What the exercise asks:
When the line containing "tetragonal SnIr₂Y &" appears in the data below, begin copying there and stop only after the line containing "rutile-type RuO₂ &".

===============

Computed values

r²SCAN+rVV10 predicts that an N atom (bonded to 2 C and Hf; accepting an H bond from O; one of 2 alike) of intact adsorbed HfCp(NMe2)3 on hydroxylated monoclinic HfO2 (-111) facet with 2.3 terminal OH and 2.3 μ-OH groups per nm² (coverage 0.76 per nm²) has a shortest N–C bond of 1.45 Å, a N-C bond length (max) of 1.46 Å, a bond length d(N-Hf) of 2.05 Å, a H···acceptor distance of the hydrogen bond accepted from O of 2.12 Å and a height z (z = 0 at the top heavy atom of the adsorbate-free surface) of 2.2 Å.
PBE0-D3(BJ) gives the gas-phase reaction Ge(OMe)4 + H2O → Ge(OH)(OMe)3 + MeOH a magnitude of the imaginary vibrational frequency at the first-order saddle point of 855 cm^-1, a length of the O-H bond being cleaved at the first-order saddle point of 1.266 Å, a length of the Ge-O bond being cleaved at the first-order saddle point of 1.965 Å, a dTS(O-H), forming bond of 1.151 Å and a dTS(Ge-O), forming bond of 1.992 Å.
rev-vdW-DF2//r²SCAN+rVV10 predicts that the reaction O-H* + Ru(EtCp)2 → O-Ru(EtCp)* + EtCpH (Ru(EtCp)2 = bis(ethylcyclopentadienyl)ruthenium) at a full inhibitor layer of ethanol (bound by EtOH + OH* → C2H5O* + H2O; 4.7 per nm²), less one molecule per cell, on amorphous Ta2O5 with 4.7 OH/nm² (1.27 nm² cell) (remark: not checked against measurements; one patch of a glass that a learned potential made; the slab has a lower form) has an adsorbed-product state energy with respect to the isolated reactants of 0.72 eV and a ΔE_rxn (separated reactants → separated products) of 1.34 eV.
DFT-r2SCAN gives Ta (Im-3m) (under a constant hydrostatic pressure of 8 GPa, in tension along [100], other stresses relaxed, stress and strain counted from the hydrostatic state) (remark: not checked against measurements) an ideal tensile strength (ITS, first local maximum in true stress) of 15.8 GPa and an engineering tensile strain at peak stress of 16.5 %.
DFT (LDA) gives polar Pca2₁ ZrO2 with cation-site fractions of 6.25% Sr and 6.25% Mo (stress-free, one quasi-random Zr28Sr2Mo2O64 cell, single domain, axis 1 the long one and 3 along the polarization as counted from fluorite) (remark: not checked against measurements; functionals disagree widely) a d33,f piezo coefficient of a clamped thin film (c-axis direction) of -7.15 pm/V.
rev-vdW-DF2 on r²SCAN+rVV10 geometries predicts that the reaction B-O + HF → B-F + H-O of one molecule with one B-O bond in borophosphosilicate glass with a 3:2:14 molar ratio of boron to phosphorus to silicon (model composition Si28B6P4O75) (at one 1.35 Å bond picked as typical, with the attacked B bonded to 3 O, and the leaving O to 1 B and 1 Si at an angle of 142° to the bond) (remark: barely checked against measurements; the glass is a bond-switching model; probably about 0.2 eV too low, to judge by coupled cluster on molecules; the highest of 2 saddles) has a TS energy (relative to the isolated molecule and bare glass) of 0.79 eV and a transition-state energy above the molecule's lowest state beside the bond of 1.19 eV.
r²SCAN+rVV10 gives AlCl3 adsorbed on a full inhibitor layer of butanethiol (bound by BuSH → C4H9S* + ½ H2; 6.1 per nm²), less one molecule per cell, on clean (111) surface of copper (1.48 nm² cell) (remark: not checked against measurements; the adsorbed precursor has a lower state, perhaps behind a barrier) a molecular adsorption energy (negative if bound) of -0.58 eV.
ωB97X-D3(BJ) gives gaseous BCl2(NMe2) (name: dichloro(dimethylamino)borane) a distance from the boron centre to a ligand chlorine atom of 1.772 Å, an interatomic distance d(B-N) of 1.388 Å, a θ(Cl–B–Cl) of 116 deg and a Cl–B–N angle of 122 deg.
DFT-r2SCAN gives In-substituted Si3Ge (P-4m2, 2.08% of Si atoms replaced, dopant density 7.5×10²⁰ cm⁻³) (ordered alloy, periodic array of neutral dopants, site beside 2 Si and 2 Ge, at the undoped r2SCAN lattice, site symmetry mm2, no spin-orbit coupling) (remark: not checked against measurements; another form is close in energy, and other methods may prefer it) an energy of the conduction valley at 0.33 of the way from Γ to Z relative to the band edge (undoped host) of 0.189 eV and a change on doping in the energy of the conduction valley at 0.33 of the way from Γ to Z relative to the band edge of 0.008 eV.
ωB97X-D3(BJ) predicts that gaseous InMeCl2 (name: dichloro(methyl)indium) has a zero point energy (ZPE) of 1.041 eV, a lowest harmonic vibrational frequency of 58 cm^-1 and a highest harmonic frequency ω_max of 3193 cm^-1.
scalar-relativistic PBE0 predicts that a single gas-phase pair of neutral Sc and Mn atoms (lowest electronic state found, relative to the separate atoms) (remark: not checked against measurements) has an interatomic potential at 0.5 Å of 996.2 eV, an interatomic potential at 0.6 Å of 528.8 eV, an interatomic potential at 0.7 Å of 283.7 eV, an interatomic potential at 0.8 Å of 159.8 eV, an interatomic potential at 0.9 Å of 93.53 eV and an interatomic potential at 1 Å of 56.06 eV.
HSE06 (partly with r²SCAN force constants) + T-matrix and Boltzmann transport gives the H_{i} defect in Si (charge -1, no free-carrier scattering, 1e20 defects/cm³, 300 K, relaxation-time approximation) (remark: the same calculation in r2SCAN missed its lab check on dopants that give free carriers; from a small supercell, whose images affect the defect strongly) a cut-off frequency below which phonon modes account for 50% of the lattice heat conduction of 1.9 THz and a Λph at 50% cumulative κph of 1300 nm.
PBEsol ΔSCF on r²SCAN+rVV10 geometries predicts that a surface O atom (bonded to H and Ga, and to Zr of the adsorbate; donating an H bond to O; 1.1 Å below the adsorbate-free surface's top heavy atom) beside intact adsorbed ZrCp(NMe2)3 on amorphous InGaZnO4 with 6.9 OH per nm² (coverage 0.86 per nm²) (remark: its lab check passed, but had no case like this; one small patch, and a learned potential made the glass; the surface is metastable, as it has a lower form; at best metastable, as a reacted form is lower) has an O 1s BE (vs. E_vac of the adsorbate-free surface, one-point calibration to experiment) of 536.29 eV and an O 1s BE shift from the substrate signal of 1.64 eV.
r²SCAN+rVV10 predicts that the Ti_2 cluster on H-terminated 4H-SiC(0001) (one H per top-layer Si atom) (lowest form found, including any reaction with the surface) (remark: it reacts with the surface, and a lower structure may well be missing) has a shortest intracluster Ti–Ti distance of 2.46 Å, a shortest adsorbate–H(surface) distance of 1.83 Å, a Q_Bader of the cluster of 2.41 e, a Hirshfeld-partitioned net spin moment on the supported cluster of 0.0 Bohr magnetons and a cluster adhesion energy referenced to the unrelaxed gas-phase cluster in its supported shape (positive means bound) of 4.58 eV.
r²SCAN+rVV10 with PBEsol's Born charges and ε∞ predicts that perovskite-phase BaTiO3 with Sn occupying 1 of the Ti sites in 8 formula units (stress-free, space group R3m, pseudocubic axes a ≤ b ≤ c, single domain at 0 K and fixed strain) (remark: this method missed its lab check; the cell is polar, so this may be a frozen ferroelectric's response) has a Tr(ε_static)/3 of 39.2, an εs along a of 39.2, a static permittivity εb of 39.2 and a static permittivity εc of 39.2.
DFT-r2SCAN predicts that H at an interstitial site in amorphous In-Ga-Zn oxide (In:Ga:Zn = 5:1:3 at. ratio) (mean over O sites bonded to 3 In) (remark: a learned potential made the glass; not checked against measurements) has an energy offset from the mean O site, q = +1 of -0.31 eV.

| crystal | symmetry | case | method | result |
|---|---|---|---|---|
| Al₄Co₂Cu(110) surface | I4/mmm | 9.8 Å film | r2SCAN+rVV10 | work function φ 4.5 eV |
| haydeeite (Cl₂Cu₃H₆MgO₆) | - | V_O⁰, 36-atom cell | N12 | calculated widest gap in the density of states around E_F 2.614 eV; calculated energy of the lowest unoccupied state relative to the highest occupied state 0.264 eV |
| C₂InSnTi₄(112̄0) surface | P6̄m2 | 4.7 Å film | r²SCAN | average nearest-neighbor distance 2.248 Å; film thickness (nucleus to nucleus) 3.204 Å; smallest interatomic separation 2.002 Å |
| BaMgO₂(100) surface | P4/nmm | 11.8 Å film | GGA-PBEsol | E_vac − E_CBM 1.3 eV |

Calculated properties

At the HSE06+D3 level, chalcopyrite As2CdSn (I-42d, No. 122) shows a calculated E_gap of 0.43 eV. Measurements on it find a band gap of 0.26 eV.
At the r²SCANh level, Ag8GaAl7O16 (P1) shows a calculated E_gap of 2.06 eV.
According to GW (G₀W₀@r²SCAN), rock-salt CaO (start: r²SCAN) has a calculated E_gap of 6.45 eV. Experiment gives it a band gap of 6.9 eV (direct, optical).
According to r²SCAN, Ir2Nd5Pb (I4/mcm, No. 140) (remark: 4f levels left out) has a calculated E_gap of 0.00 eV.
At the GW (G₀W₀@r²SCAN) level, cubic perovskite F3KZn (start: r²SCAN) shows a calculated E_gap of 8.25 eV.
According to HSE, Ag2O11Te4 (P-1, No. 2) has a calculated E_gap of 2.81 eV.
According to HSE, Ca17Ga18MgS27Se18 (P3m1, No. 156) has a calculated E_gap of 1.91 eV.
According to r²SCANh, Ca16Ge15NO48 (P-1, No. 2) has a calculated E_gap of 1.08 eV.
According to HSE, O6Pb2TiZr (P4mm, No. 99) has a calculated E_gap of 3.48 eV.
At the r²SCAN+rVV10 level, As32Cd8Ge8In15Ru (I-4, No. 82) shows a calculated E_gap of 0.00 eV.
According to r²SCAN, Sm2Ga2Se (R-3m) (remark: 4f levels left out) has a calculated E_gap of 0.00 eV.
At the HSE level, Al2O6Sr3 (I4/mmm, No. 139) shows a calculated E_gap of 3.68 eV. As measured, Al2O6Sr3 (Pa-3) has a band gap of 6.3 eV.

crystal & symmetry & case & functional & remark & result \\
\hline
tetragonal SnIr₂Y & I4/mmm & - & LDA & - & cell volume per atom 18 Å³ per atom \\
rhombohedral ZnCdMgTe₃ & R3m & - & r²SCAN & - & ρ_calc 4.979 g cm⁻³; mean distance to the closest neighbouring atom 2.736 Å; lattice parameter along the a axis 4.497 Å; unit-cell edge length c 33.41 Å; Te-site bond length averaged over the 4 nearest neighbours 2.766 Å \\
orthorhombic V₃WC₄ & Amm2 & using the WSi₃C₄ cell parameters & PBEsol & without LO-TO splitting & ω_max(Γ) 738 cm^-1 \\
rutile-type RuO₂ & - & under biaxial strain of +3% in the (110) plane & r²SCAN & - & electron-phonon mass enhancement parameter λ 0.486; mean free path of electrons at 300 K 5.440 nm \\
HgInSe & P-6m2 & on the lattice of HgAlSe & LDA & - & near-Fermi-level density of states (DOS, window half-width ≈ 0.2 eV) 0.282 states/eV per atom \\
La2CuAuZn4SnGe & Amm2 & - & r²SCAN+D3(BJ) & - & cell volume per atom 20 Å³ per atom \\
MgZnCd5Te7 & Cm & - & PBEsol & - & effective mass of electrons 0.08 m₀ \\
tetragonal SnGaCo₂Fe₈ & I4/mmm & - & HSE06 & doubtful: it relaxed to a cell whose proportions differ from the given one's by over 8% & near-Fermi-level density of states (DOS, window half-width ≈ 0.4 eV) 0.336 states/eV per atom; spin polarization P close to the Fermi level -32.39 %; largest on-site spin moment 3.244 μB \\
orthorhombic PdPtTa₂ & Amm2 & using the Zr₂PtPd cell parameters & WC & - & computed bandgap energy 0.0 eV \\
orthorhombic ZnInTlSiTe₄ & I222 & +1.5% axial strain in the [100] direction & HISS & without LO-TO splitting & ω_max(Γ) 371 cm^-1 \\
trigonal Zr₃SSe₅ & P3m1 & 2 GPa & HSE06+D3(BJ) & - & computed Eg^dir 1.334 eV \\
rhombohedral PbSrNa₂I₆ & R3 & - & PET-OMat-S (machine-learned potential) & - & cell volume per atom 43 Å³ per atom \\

===============

Task result:
tetragonal SnIr₂Y & I4/mmm & - & LDA & - & cell volume per atom 18 Å³ per atom \\
rhombohedral ZnCdMgTe₃ & R3m & - & r²SCAN & - & ρ_calc 4.979 g cm⁻³; mean distance to the closest neighbouring atom 2.736 Å; lattice parameter along the a axis 4.497 Å; unit-cell edge length c 33.41 Å; Te-site bond length averaged over the 4 nearest neighbours 2.766 Å \\
orthorhombic V₃WC₄ & Amm2 & using the WSi₃C₄ cell parameters & PBEsol & without LO-TO splitting & ω_max(Γ) 738 cm^-1 \\
rutile-type RuO₂ & - & under biaxial strain of +3% in the (110) plane & r²SCAN & - & electron-phonon mass enhancement parameter λ 0.486; mean free path of electrons at 300 K 5.440 nm \\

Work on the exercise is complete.